**WHAT IS NEEDED:**
In the forum excerpt, why can the matrix not be inverted?
*** EXCERPTED PASSAGE ***
Is it possible to find ##\vec{A}## from the above equation and if so, how does one go about doing so?

[Moderator's note: moved from a homework forum.]
What do you get if you write this in components?
 
Working with Cartesian coordinates, I will be able to equate the respective components on the LHS and RHS. The problem comes when I want to find ##A_x##, ##A_y## and ##A_z## since the equations are now coupled.
 
Do you know how to solve it? I ran out of ideas.
 
You have ##c_1=z-y\, , \,c_2=x-z\, , \,c_3=y-x## which is ##\begin{bmatrix}
0&-1&1\\1&0&-1\\-1&1&0
\end{bmatrix}\cdot \begin{bmatrix}
x\\y\\z\end{bmatrix}=\begin{bmatrix}
c_1\\c_2\\c_3
\end{bmatrix}##
so invert the matrix and solve it. Of course you only get ##x\triangleq\dfrac{\partial A_1}{\partial x_1} ,\ldots##
 
The matrix is singular and hence, cannot be inverted.
 
Thomas1 said:
Consider the following

\begin{equation}
\nabla\phi=\nabla\times \vec{A}.
*** End of EXCERPTED PASSAGE ***
*** GIVEN DATA ***
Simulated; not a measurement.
{"fragment": "tmeda", "formula": "C6H16N2", "abbreviations": {"tmeda": "tetramethylethylenediamine, C6H16N2"}, "face": "CoAl(110)", "about": "Part of a network of reactions for the thermal atomic layer deposition of CoAl on itself. The slab was cut from the crystal at rev-vdW-DF2's lattice (a = 2.839 Å), and is 6.2 Å thick, with its lowest 50% of atoms held and Al and Co outermost. It's the face that NiAl and RhAl have lowest in rev-vdW-DF2, and its surface energy is 5% above that of CoAl's own lowest, (210), at the middle of the film's range of chemical potentials. In rev-vdW-DF2's tests of this slab with Cl, CO and an adatom, a finer k-mesh than the energies' moved an energy of adsorption by up to 0.02 eV (0.8%), a wider cell (where the site was the same) by 0.006 eV (0.3%), and more held layers by 0.04 eV (1.9%), where the percentages are of those energies' mean size. The clean slab has no moment in rev-vdW-DF2, but r²SCAN+rVV10 has a magnetic state that is 41 meV an atom lower, which isn't used.", "method": "Plane-wave PAW DFT. rev-vdW-DF2 made the structures and vibrations, from starts that learned potentials proposed, and r²SCAN+rVV10, optB88-vdW and RPBE are single points on those structures. optB88-vdW is close kin to rev-vdW-DF2, so their agreement shows little, and RPBE has no dispersion, so it binds large fragments too weakly. A star marks what is adsorbed. Each fragment is alone in its cell on a clean face, where a film that grows is crowded and rough. Energies are electronic, with no zero-point energy unless they say so. The slab is Al32Co32, with its lowest 32 atoms held, in a cell of 0.91 nm² by 22.5 Å, with a dipole correction. Its k-mesh is 2×2 shifted for structures and 3×3 shifted for energies, which are extrapolated from a Gaussian smearing of 0.2 eV. Each energy had a search for lower electronic states. rev-vdW-DF2's also tested for a magnet, and the other methods have spin only where it found one. Free molecules and solids were relaxed in rev-vdW-DF2 too, in cells and meshes of their own, and each method has one cutoff for them and the slab. Atoms count as bonded within 1.22 times the sum of their covalent radii plus 0.1 Å, and hollows of different stacking aren't told apart.", "search": "The learned potential PET-MAD relaxed 112 starts, which were made by docking it at random sites. It then tried 96 changes to the lowest. Another learned potential relaxed 144 more starts. DFT relaxed 5 of the proposed structures.", "known_errors": ["Against 9 binding energies of H, O and small molecules on Ru, Rh and Ir, derived from measurements, the mean absolute error was 0.33 eV (29% of the mean size) in rev-vdW-DF2, 0.49 (43%) in r²SCAN+rVV10, 0.33 (29%) in optB88-vdW and 0.29 (25%) in RPBE. In rev-vdW-DF2, all of them were too strong. RPBE's error is mostly that of NH₃ and two alkanes, which it binds too weakly or not at all. In rev-vdW-DF2, 7 differences between them of over 0.2 eV (0.61 on average) were 25% off, and 100% had the right sign. So rev-vdW-DF2 missed our pass mark (0.2 eV and 25%, with differences under 50% off and 85% right in sign). Trends between faces are barely tested. No measured case had a halogen, a precursor or a large ligand, or was on Mo or a compound.", "A random 75 early fragments were searched again, about three times as hard and from another seed. In rev-vdW-DF2 that found a state over 0.1 eV lower (3% of a mean formation energy) in 6 of them, by at most 0.8 eV. The larger ones among them had had about 50 to 65 starts on PET-MAD, where later ones have 112."], "adsorption_energy_eV": {"reaction": "tmeda(g) → tmeda*", "rev-vdW-DF2": -1.36, "r²SCAN+rVV10": -1.4, "optB88-vdW": -1.49, "RPBE": 0.26, "range": "1.75 eV, 155% of their mean size (0.13 eV without RPBE)", "signs": "differ"}, "formation_energy_eV": {"reaction": "6 CH4(g) + 2 NH3(g) → tmeda* + 7 H2(g)", "rev-vdW-DF2": 4.39, "r²SCAN+rVV10": 5.08, "optB88-vdW": 4.22, "RPBE": 7.41, "range": "3.19 eV, 60% of their mean size (0.86 eV without RPBE)", "signs": "agree"}, "desorption": {"about": "Whole, by detailed balance with an ideal gas, assuming that every collision sticks with no barrier, on 15 sites a nm². It may react sooner. The adsorbate's atoms vibrate harmonically on a rigid slab, with imaginary modes and those under 50 cm⁻¹ raised to that, which understates the entropy of what is loosely bound.", "°C": [200, 300, 400], "rev-vdW-DF2_zero_point_change_on_adsorbing_eV": 0.05, "free_energy_of_adsorption_at_10_Pa_eV": {"rev-vdW-DF2": [0.12, 0.41, 0.71], "r²SCAN+rVV10": [0.08, 0.38, 0.67], "optB88-vdW": [-0.01, 0.29, 0.58]}, "log10_rate_constant_per_s": {"rev-vdW-DF2": [5.2, 7.5, 9.1], "r²SCAN+rVV10": [4.7, 7.1, 8.8], "optB88-vdW": [3.8, 6.4, 8.1], "range": [1.4, 1.1, 1.0]}, "unbound_at_this_structure_or_too_weakly_bound_for_a_rate_in": ["RPBE"]}, "in_rev-vdW-DF2": {"bonded": "N to 1 Al (×2)", "bonds_to_the_slab_Å": {"N5–Al(s)": [2.35], "N16–Al(s)": [2.35]}, "own_bonds_Å": {"C1–N5": 1.47, "N5–C6": 1.48, "N5–C10": 1.49, "C10–C13": 1.52, "C13–N16": 1.49, "N16–C17": 1.48, "N16–C21": 1.47}, "bader_charge_e": -0.21, "bader_charges_e": {"C1": 0.29, "N5": -1.05, "C6": 0.29, "C10": 0.28, "C13": 0.28, "N16": -1.05, "C17": 0.29, "C21": 0.29}, "work_function_eV": {"clean": 5.0, "with_it": 3.18}, "largest_move_of_a_slab_atom_Å": 0.25, "wavenumbers_cm-1": "70 72 75 115 130 148 170 198 201 233 258 263 299 302 311 338 421 425 445 484 501 766 800 846 979 980 1013 1016 1043 1058 1073 1087 1131 1135 1161 1175 1230 1231 1259 1299 1328 1376 1379 1388 1404 1404 1412 1415 1419 1421 1425 1430 1440 1443 1447 1454 2791 2798 2872 2876 2877 2883 2883 2897 2968 2969 2983 2983 3006 3006 3023 3023", "poses_and_their_eV_above_it_on_the_structures_mesh": [["N to 1 Al (×2)", 0.0], ["N to 1 Al", 0.09], ["N to 1 Al (×2)", 0.16], ["N to 1 Co (×2)", 0.26]], "structure_Å": "C1 0.00 0.00 3.23; H2 0.08 0.04 4.34; H3 -0.97 0.41 2.92; H4 0.04 -1.05 2.90; N5 1.06 0.80 2.59; C6 0.91 2.20 3.02; H7 0.92 2.27 4.13; H8 -0.04 2.60 2.62; H9 1.73 2.81 2.62; C10 2.44 0.35 2.95; H11 3.11 0.82 2.19; H12 2.71 0.77 3.93; C13 2.62 -1.16 2.95; H14 1.95 -1.62 2.19; H15 2.34 -1.58 3.93; N16 3.99 -1.60 2.59; C17 4.15 -3.00 3.02; H18 5.09 -3.41 2.62; H19 4.14 -3.07 4.13; H20 3.32 -3.61 2.62; C21 5.06 -0.80 3.23; H22 6.03 -1.21 2.92; H23 5.02 0.24 2.90; H24 4.98 -0.85 4.34; Al(s) 0.89 0.74 0.25; Al(s) 4.16 -1.55 0.25"}, "run_times": ["a search for a fragment's poses with the learned potential PET-MAD (88 atoms): 593 s on 16 vCPUs (AMD EPYC).", "relaxations with a learned potential, and not DFT (88 atoms): 22 s on one shared H100.", "rev-vdW-DF2 relaxation of a slab, 6 runs (64 to 88 atoms): 17 to 125 s each on 16 vCPUs (AMD EPYC, Intel Xeon).", "rev-vdW-DF2 single point on a slab, with a search for lower electronic states, 4 runs (64 to 88 atoms): 11 to 678 s each on 16 vCPUs (AMD EPYC, Intel Xeon).", "r²SCAN+rVV10 single point on a slab, with a search for lower electronic states, 2 runs (64 to 88 atoms): 62 to 147 s each on 16 vCPUs (AMD EPYC, Intel Xeon).", "optB88-vdW single point on a slab, with a search for lower electronic states, 2 runs (64 to 88 atoms): 23 to 36 s each on 16 vCPUs (AMD EPYC, Intel Xeon).", "RPBE single point on a slab, with a search for lower electronic states, 2 runs (64 to 88 atoms): 15 to 57 s each on 16 vCPUs (AMD EPYC, Intel Xeon).", "rev-vdW-DF2 force constants of an adsorbate by finite differences in the DFT code, 4 runs (88 atoms): 332 to 1,122 s each on 16 vCPUs (AMD EPYC, Intel Xeon)."]}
*** End of GIVEN DATA ***
**RESULT OF THIS EXERCISE:**
It is singular.